Study on the Dynamic Cutting Mechanism of Green Pepper (Zanthoxylum armatum) Branches under Optimal Tool Parameters

Abstract

In order to design a branch-cutting type green pepper harvesting device, we firstly study the whole process of straight knife green pepper cutting to reveal the cutting mechanism and provide theoretical guidance to the design. A finite element model was established for the cutting of pepper branches across the distance, and single-factor and multi-factor finite element simulation tests were conducted on the knife feed angle, tool edge angle, and knife feed speed of the working parts of the pepper cutting and harvesting device. The results of the experiment were analyzed by ANOVA, which showed the different degrees of importance of these factors, and the optimal parameters were obtained by response surface methodology (RSM). With the optimal parameters selected, the predicted maximum cutting force and cutting completion were 803.35 N and 98.58%, respectively, this satisfies the efficiency and economy requirements of agricultural machinery design.
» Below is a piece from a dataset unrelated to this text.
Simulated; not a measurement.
{"material": "amorphous SiO₂/largely crystalline HfO₂ with an oxide layer of 75% Ge and 25% Ti", "family": "dipole layers between amorphous silica and largely crystalline hafnia", "design": {"dopant": "Ge", "codopant": "Ti", "share": 25}, "added_cations_1e14_per_cm2": {"Ge": 5.44, "Ti": 1.81}, "method": "Learned potentials made this structure. NEP89 quenched the two films, and PET-MAD relaxed them, and then, with every mass set to 25 u, melted the middle of the stack at 5000 K, held it at 3200 K for 4.5 ps, cooled it to 1400 K in 9 ps and then to 100 K, and relaxed it. r²SCAN at 500 eV (PAW, Γ point, dipole correction) then relaxed it for up to 12 steps, towards 0.12 eV/Å. Atoms tagged 0 stayed where the potentials put them, and those tagged 2 moved as one body. The undoped stacks' and crystalline oxides' values were calculated beforehand in the DFT code, with the same PAW files. A threshold shift is the vacuum step of a blank, which is the same stack with a layer of HfO₂, less this stack's.", "check_against_measurements": "This method missed its check: for six elements, differences between mean shifts were 0.32 V off, where 0.25 was allowed and predicting no change gives 0.44. That supports a large change's direction, and not its size. The other quantities are unchecked. No measured shift was compared for Ge. Measured with Ti alone, in other stacks: about +0.25 V for 1 nm of its oxide (Maeng et al., Applied Physics Letters 96, 082905, 2010).", "limits": "There is no silicon channel, gate metal or fixed charge, and the layer was put at the interface by hand. The potentials have no explicit long-range electrostatics. PET-MAD's energies favour large dipoles more than r²SCAN's do, so it probably exaggerates differences between layers. The slab's free faces can set its gap. The melt's height is fixed by an assumed volume for each oxide, which the added thickness mostly repeats.", "note": "This is one small glass. Its step scatters from glass to glass by 0.6 to 1.2 V, depending on the layer, so only the mean of many is a prediction. A state's shares are as the DFT code divides it among the atoms, and another division would give other shares.", "zero_of_the_shifts": "The blank only adds HfO₂ to HfO₂, which should shift nothing, yet its vacuum step lies 0.26 ± 0.05 V from that of the stack with no layer, for an unknown cause. So the zero of these shifts is unsure by about that much, and those from the blank were mostly more negative than the measured ones. This layer's mean shift is negative from the blank and positive from the stack with no layer, so the calculation doesn't show which way it moves a threshold.", "threshold_shift_of_all_cells_V": {"mean": -0.03, "standard_error": 0.064, "cells": 124, "mean_from_the_stack_with_no_layer": 0.237}, "r2SCAN": {"vacuum_step_hafnia_less_silica_eV": -1.681, "slab_gap_eV": 3.168, "highest_filled_state_shares": {"Si": 0.0, "O": 0.96, "Hf": 0.04, "Ge": 0.0, "Ti": 0.0}, "lowest_empty_state_shares": {"Si": 0.0, "O": 0.2, "Hf": 0.06, "Ge": 0.0, "Ti": 0.74}, "threshold_shift_V": 0.173, "largest_force_left_eV_per_angstrom": 0.088, "dopants": {"Ge": {"effective_coordination_number": 4.11, "oxygen_bond_angstrom": 1.765, "share_of_its_oxygens_on_Si": 0.16, "share_of_its_oxygens_on_Hf": 0.53}, "Ti": {"effective_coordination_number": 4.37, "oxygen_bond_angstrom": 1.899, "share_of_its_oxygens_on_Si": 0.11, "share_of_its_oxygens_on_Hf": 0.78}}, "Si_O_Si_bridges": 45, "oxygens_on_one_Si": 6, "O_O_bonds": 0}, "structure_from_the_learned_potentials": {"cell_angstrom": [10.5, 10.5, 29.0], "elements": "Si O O O O O O Si O Si O O Si O Si Si O O O O O O O Si O Si Si Si O Si O O Si O Si O O O Si Si O O O O O O Si Si O O O O O O Si Si O O O O O Si Si O O O O Si O Si O Si O Hf Hf O Hf Hf Hf O O Hf Hf O O Hf Hf O Hf O O O O O O O Hf O Hf Hf O O O Hf O O O O O O Hf O O Hf O O O Hf O O O Hf O O O Hf O Hf O O O O O O O Hf Hf O Hf Hf O O O O O Ge O O O O Ge O Ti Ti O O Ge Ge O O O O O O Ge O O Ge", "tags": "000101010101000101100110101010011100000101101001111000110010110010111110122221212221221211212122211112212211221111111222222112211121212112212111111111111111111111111111", "positions_angstrom": [[4.192, 7.309, 6.238], [10.113, 2.678, 6.914], [5.676, 0.878, 5.116], [4.458, 4.438, 12.108], [7.445, 2.252, 6.622], [4.626, 7.048, 12.26], [2.158, 2.069, 6.393], [4.784, 8.623, 11.843], [2.629, 6.923, 6.011], [0.387, 2.609, 13.97], [1.363, 6.406, 8.339], [2.688, 6.103, 10.754], [7.486, 5.762, 8.573], [6.693, 7.176, 8.46], [5.198, 10.013, 5.935], [8.302, 0.334, 9.739], [8.448, 8.192, 6.372], [7.659, 5.462, 10.162], [8.789, 7.434, 11.611], [10.499, 6.681, 5.971], [5.989, 3.708, 5.248], [3.248, 2.848, 10.586], [0.59, 7.657, 10.322], [3.377, 1.341, 7.188], [0.406, 9.311, 12.249], [1.363, 6.176, 6.711], [0.239, 0.377, 11.721], [5.959, 2.256, 5.999], [5.986, 9.595, 12.337], [1.162, 3.162, 7.074], [6.44, 9.789, 6.957], [9.037, 4.798, 12.244], [1.309, 6.261, 9.926], [9.366, 0.207, 10.918], [8.837, 1.728, 7.219], [5.156, 6.067, 5.879], [8.263, 9.516, 8.775], [6.666, 4.734, 7.619], [5.213, 7.354, 9.076], [0.125, 5.0, 12.128], [4.788, 8.552, 5.332], [5.291, 1.782, 11.977], [5.0, 5.94, 9.869], [4.737, 2.256, 7.099], [6.915, 0.598, 10.485], [1.644, 3.34, 8.63], [6.424, 5.077, 6.024], [6.44, 0.644, 12.031], [7.588, 0.994, 13.14], [3.129, 2.301, 13.176], [0.825, 3.86, 13.013], [8.926, 6.031, 7.889], [8.643, 1.626, 8.827], [3.774, 10.405, 6.605], [4.053, 2.826, 11.986], [8.032, 5.955, 11.686], [4.245, 7.67, 7.836], [7.83, 5.786, 5.524], [4.902, 8.533, 10.2], [1.404, 4.589, 6.388], [0.457, 6.529, 12.634], [10.382, 7.83, 11.769], [8.938, 6.659, 6.379], [8.978, 0.225, 6.607], [0.206, 1.27, 13.074], [2.813, 1.052, 8.686], [0.464, 4.996, 10.533], [2.139, 2.124, 9.687], [1.194, 1.205, 10.664], [4.185, 5.816, 11.276], [6.886, 5.994, 12.818], [8.029, 9.513, 7.164], [4.992, 0.402, 15.16], [9.523, 1.554, 23.457], [4.275, 9.387, 22.356], [0.776, 7.948, 23.88], [6.024, 1.552, 23.458], [6.401, 0.085, 16.455], [9.523, 6.803, 23.456], [4.366, 9.339, 20.216], [2.525, 8.271, 22.064], [7.773, 9.39, 22.359], [2.524, 6.8, 23.453], [4.238, 1.674, 19.989], [0.771, 5.508, 23.823], [0.774, 4.137, 22.354], [6.09, 5.349, 19.637], [7.769, 5.51, 23.829], [2.739, 0.276, 19.765], [0.905, 9.679, 20.298], [7.775, 2.702, 23.883], [0.998, 8.074, 16.634], [6.024, 3.023, 22.068], [9.64, 7.803, 14.513], [7.775, 7.952, 23.884], [4.273, 7.949, 23.882], [7.773, 4.14, 22.357], [3.295, 2.173, 17.066], [6.183, 8.978, 19.447], [6.103, 2.014, 19.753], [8.693, 1.858, 19.442], [2.524, 3.02, 22.062], [4.272, 2.699, 23.882], [9.345, 7.169, 18.981], [7.769, 0.261, 23.832], [9.512, 0.301, 21.872], [3.539, 9.267, 12.732], [5.161, 6.083, 17.926], [0.776, 2.699, 23.881], [2.52, 0.296, 21.871], [1.308, 2.28, 17.405], [7.507, 4.728, 15.694], [0.754, 6.683, 19.33], [4.353, 4.13, 17.052], [9.41, 9.042, 18.492], [9.408, 2.932, 14.654], [0.315, 5.495, 15.587], [0.775, 9.387, 22.355], [9.523, 8.275, 22.068], [6.019, 0.3, 21.872], [0.771, 0.258, 23.825], [4.274, 4.138, 22.355], [2.521, 5.546, 21.87], [6.782, 3.495, 13.598], [5.781, 3.514, 18.422], [6.024, 6.8, 23.456], [6.018, 5.549, 21.87], [2.121, 5.312, 19.669], [1.197, 1.532, 19.273], [7.193, 7.115, 19.628], [4.274, 0.258, 23.827], [0.455, 0.498, 16.983], [6.025, 8.273, 22.068], [6.267, 0.442, 18.513], [9.512, 5.55, 21.871], [3.539, 1.724, 15.025], [9.722, 0.073, 19.683], [9.524, 3.024, 22.068], [2.524, 1.551, 23.455], [9.235, 4.803, 16.548], [4.274, 5.507, 23.826], [2.784, 9.861, 17.994], [7.514, 3.919, 20.279], [0.644, 4.071, 20.2], [10.079, 3.302, 17.667], [3.19, 8.743, 14.374], [8.898, 6.905, 16.975], [6.788, 7.174, 15.255], [7.988, 9.63, 15.798], [4.284, 8.34, 15.664], [8.316, 7.969, 15.645], [2.122, 7.373, 14.246], [9.388, 3.551, 19.501], [6.311, 5.07, 14.349], [6.03, 8.585, 17.472], [4.721, 3.284, 15.305], [1.594, 9.704, 16.749], [7.746, 2.268, 14.358], [4.817, 5.663, 15.556], [7.33, 1.767, 15.964], [8.823, 5.121, 18.587], [4.214, 4.862, 20.201], [2.492, 4.47, 17.904], [7.837, 9.715, 20.314], [0.664, 7.142, 15.153], [1.408, 2.446, 15.232], [2.34, 10.132, 15.14], [5.382, 7.18, 16.426]]}, "structure_after_r2SCAN": {"cell_angstrom": [10.5, 10.5, 29.0], "elements": "Si O O O O O O Si O Si O O Si O Si Si O O O O O O O Si O Si Si Si O Si O O Si O Si O O O Si Si O O O O O O Si Si O O O O O O Si Si O O O O O Si Si O O O O Si O Si O Si O Hf Hf O Hf Hf Hf O O Hf Hf O O Hf Hf O Hf O O O O O O O Hf O Hf Hf O O O Hf O O O O O O Hf O O Hf O O O Hf O O O Hf O O O Hf O Hf O O O O O O O Hf Hf O Hf Hf O O O O O Ge O O O O Ge O Ti Ti O O Ge Ge O O O O O O Ge O O Ge", "tags": "000101010101000101100110101010011100000101101001111000110010110010111110122221212221221211212122211112212211221111111222222112211121212112212111111111111111111111111111", "positions_angstrom": [[4.192, 7.309, 6.238], [10.113, 2.678, 6.914], [5.676, 0.878, 5.116], [4.412, 4.514, 12.113], [7.445, 2.252, 6.622], [4.463, 7.155, 12.247], [2.158, 2.069, 6.393], [4.73, 8.707, 11.791], [2.629, 6.923, 6.011], [0.299, 2.719, 13.839], [1.363, 6.406, 8.339], [2.587, 6.069, 10.764], [7.486, 5.762, 8.573], [6.693, 7.176, 8.46], [5.198, 10.013, 5.935], [8.268, 0.34, 9.725], [8.448, 8.192, 6.372], [7.631, 5.437, 10.144], [8.726, 7.502, 11.501], [10.499, 6.681, 5.971], [5.989, 3.708, 5.248], [3.276, 2.905, 10.506], [0.559, 7.731, 10.276], [3.377, 1.341, 7.188], [0.389, 9.37, 12.196], [1.363, 6.176, 6.711], [0.208, 0.432, 11.685], [5.959, 2.256, 5.999], [5.942, 9.644, 12.34], [1.162, 3.162, 7.074], [6.44, 9.789, 6.957], [8.943, 4.922, 12.286], [1.236, 6.307, 9.909], [9.329, 0.243, 10.906], [8.837, 1.728, 7.219], [5.156, 6.067, 5.879], [8.263, 9.516, 8.775], [6.666, 4.734, 7.619], [5.213, 7.354, 9.076], [0.019, 5.09, 12.067], [4.788, 8.552, 5.332], [5.244, 1.825, 11.921], [4.942, 5.976, 9.895], [4.737, 2.256, 7.099], [6.868, 0.602, 10.447], [1.644, 3.34, 8.63], [6.424, 5.077, 6.024], [6.39, 0.687, 11.989], [7.546, 1.083, 13.071], [3.052, 2.396, 13.066], [0.771, 3.926, 12.858], [8.926, 6.031, 7.889], [8.643, 1.626, 8.827], [3.774, 10.405, 6.605], [4.037, 2.896, 11.92], [7.955, 6.035, 11.63], [4.245, 7.67, 7.836], [7.83, 5.786, 5.524], [4.933, 8.569, 10.168], [1.404, 4.589, 6.388], [0.378, 6.61, 12.577], [10.312, 7.912, 11.702], [8.938, 6.659, 6.379], [8.978, 0.225, 6.607], [0.136, 1.333, 13.028], [2.813, 1.052, 8.686], [0.299, 5.093, 10.466], [2.145, 2.14, 9.67], [1.184, 1.254, 10.653], [4.095, 5.887, 11.279], [6.733, 6.111, 12.665], [8.029, 9.513, 7.164], [4.922, 0.665, 15.009], [9.393, 1.954, 23.182], [4.145, 9.788, 22.081], [0.646, 8.349, 23.606], [5.894, 1.953, 23.183], [6.348, 0.357, 16.276], [9.393, 7.204, 23.181], [4.218, 9.698, 19.95], [2.395, 8.671, 21.789], [7.643, 9.791, 22.084], [2.395, 7.201, 23.178], [4.106, 2.028, 19.741], [0.641, 5.908, 23.548], [0.644, 4.537, 22.08], [5.981, 5.699, 19.37], [7.639, 5.91, 23.555], [2.611, 0.621, 19.493], [0.777, 10.032, 20.023], [7.645, 3.103, 23.608], [0.744, 8.426, 16.361], [5.894, 3.423, 21.793], [9.483, 8.024, 14.229], [7.645, 8.352, 23.609], [4.144, 8.349, 23.607], [7.643, 4.54, 22.082], [3.191, 2.532, 16.922], [6.056, 9.33, 19.213], [5.967, 2.354, 19.526], [8.56, 2.222, 19.186], [2.394, 3.421, 21.788], [4.142, 3.1, 23.607], [9.177, 7.51, 18.709], [7.639, 0.661, 23.557], [9.382, 0.702, 21.597], [3.463, 9.456, 12.553], [5.042, 6.434, 17.682], [0.647, 3.099, 23.606], [2.39, 0.697, 21.596], [1.183, 2.655, 17.21], [7.328, 5.0, 15.449], [0.594, 7.04, 19.052], [4.225, 4.481, 16.839], [9.258, 9.375, 18.241], [9.327, 3.098, 14.484], [0.171, 5.772, 15.4], [0.645, 9.787, 22.08], [9.393, 8.675, 21.793], [5.889, 0.7, 21.597], [0.641, 0.658, 23.55], [4.144, 4.538, 22.08], [2.391, 5.946, 21.595], [6.678, 3.583, 13.41], [5.661, 3.861, 18.191], [5.894, 7.201, 23.182], [5.888, 5.95, 21.595], [1.985, 5.707, 19.399], [1.049, 1.887, 19.056], [7.073, 7.469, 19.389], [4.145, 0.658, 23.552], [0.259, 0.849, 16.825], [5.895, 8.674, 21.793], [6.126, 0.779, 18.294], [9.382, 5.95, 21.596], [3.469, 1.973, 14.932], [9.617, 0.433, 19.374], [9.394, 3.425, 21.793], [2.394, 1.952, 23.18], [9.053, 5.12, 16.316], [4.144, 5.907, 23.551], [2.588, 10.214, 17.725], [7.395, 4.273, 20.034], [0.523, 4.454, 19.93], [9.964, 3.673, 17.445], [3.042, 9.021, 14.201], [8.733, 7.212, 16.716], [6.633, 7.535, 14.993], [7.953, 9.942, 15.599], [4.084, 8.62, 15.524], [8.178, 8.273, 15.369], [2.0, 7.642, 14.073], [9.252, 3.905, 19.264], [6.075, 5.136, 14.129], [5.927, 8.906, 17.25], [4.637, 3.588, 15.096], [1.367, 10.039, 16.506], [7.684, 2.428, 14.206], [4.679, 5.947, 15.341], [7.252, 2.061, 15.843], [8.627, 5.449, 18.336], [4.092, 5.233, 19.929], [2.347, 4.835, 17.652], [7.705, 10.099, 20.046], [0.509, 7.405, 14.913], [1.329, 2.653, 15.093], [2.204, 10.44, 14.928], [5.265, 7.49, 16.165]]}, "run_times": ["melt and quench of 2 cells with the learned potential PET-MAD, 64 runs (168 atoms): 2,478 to 6,967 s each on 4 vCPUs (AMD EPYC, Intel Xeon).", "r²SCAN relaxation, 127 runs (168 atoms): 91 to 1,007 s each on 16 vCPUs (AMD EPYC, Intel Xeon).", "HSE06 single point, 4 runs (168 atoms): 656 to 1,028 s each on 16 vCPUs (AMD EPYC, Intel Xeon)."]}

In addition, the cutting force of green pepper branches was analyzed and a theoretical mechanical model was developed to help us understand the variation of cutting force numerically. The stress–strain system, high-speed photography system and numerical prediction were innovatively combined to observe and measure the stress and other key state variables in the cutting process in detail, summarize their changing trend, and establish a time-based monitoring and comparison model. The above research results can provide a reference for the design of green pepper branch cutting and harvesting devices, such as direct guidance on the selection of working parameters, materials, etc., and guidance on the operation in actual work.